Among the records below, find the lines that contain "Fermi" and copy each of them.

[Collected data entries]
%%
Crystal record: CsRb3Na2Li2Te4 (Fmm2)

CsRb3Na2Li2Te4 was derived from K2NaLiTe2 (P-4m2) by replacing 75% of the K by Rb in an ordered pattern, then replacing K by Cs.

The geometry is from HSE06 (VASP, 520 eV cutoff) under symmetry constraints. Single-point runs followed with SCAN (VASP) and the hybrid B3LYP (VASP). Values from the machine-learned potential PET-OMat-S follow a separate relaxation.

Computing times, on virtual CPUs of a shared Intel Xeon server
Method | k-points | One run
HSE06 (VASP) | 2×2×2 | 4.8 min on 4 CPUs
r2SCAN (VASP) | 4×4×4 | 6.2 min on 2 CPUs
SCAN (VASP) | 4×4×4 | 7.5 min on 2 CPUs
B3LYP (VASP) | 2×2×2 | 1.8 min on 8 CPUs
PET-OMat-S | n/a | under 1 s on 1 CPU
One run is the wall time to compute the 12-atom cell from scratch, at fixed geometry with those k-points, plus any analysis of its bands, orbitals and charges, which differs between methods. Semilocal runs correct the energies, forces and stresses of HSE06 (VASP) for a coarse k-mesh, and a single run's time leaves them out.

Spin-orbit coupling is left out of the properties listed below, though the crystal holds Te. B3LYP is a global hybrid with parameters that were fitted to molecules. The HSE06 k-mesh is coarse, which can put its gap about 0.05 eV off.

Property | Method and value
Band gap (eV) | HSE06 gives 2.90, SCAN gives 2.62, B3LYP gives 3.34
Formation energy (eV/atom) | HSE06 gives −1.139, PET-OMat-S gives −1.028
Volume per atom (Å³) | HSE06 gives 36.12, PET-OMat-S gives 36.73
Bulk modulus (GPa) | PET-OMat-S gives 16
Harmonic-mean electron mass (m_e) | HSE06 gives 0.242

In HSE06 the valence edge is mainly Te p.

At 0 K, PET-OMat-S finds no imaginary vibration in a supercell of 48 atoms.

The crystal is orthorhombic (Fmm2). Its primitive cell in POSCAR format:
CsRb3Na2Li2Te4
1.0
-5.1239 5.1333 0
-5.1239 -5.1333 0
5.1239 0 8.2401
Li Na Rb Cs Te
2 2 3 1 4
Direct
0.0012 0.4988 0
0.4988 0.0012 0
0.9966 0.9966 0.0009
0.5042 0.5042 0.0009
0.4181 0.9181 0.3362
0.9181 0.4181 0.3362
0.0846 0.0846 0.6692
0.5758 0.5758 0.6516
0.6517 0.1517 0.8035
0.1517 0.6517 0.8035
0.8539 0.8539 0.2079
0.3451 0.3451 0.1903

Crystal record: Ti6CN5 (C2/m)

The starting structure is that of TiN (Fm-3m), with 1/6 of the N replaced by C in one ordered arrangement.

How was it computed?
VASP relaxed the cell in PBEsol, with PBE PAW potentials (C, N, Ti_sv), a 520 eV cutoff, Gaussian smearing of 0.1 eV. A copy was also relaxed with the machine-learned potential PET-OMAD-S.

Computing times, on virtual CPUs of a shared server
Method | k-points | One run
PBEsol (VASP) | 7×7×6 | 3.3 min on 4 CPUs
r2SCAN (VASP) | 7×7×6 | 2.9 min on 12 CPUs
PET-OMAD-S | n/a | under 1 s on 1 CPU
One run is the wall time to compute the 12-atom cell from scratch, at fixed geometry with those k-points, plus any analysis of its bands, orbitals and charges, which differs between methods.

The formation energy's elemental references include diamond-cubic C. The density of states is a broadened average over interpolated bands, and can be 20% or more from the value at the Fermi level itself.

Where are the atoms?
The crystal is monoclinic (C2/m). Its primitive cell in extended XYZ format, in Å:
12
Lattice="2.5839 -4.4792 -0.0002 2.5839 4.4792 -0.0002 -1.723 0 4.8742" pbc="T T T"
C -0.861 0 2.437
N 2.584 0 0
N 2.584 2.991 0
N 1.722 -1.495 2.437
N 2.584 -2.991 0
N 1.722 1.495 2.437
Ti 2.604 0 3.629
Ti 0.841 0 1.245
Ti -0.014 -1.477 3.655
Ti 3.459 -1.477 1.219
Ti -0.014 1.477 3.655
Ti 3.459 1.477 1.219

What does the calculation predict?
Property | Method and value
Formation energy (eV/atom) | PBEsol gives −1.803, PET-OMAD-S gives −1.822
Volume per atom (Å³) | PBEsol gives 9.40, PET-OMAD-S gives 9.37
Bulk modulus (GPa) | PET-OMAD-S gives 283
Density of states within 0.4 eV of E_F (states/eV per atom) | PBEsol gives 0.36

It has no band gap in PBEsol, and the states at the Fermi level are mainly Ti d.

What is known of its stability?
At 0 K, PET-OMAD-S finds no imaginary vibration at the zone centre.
%%
%%
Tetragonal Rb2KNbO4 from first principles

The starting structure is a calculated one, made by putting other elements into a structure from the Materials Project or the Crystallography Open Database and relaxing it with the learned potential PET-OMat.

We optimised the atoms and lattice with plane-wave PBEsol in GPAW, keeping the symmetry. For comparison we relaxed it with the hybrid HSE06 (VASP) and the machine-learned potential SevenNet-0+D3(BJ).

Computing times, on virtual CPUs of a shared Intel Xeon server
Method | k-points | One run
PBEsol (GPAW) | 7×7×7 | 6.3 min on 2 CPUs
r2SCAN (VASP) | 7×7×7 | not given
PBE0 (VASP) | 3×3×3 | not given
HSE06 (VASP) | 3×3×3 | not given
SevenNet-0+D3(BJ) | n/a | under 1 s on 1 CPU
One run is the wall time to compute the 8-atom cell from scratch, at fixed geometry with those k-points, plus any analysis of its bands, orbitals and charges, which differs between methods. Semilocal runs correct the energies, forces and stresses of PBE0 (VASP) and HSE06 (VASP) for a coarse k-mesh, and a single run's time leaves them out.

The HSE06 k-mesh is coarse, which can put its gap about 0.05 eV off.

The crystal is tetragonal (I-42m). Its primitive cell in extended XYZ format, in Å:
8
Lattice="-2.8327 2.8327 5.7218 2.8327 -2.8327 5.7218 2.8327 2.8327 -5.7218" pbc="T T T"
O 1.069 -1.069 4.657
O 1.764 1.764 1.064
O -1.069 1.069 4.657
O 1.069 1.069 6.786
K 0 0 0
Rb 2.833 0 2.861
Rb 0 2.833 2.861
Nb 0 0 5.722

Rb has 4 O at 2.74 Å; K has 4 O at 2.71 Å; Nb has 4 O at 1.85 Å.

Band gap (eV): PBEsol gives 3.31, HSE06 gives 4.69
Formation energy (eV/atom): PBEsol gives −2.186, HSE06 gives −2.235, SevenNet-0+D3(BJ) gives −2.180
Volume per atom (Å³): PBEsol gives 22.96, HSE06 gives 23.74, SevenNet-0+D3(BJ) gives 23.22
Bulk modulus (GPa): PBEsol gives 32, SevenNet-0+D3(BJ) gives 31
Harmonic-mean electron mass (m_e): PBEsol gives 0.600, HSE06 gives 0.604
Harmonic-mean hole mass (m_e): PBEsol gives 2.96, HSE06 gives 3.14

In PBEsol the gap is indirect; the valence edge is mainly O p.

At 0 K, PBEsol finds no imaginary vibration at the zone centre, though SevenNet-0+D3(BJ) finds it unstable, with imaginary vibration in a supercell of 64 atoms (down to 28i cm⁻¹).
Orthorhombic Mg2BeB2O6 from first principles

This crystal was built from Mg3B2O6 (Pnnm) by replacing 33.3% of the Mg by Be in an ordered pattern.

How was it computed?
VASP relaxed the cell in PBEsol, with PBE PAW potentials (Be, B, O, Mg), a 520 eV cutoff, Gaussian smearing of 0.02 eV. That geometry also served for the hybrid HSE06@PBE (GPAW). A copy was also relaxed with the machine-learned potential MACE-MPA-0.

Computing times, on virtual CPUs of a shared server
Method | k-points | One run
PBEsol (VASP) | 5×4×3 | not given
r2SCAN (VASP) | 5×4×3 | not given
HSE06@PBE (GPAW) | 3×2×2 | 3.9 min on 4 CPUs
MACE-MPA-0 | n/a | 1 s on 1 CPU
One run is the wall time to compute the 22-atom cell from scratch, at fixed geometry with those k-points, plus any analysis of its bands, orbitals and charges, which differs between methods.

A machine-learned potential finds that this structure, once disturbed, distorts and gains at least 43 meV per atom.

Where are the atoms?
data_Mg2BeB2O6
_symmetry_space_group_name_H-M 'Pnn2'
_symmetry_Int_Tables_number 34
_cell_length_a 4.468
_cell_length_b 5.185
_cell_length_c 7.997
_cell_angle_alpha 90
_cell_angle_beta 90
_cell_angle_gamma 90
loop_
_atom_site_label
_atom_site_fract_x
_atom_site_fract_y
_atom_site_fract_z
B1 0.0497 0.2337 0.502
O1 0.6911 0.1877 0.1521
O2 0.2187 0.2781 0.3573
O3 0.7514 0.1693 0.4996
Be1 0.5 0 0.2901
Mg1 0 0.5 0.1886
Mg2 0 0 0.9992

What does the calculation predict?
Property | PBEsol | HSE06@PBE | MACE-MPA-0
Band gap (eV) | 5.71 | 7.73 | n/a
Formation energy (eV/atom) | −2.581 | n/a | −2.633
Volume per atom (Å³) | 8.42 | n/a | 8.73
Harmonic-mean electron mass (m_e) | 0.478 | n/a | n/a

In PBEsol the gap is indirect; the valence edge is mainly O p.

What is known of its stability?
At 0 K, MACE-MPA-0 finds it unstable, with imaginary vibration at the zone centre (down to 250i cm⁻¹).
%%
*RESPONSE AREA*.
The formation energy's elemental references include diamond-cubic C. The density of states is a broadened average over interpolated bands, and can be 20% or more from the value at the Fermi level itself.
It has no band gap in PBEsol, and the states at the Fermi level are mainly Ti d.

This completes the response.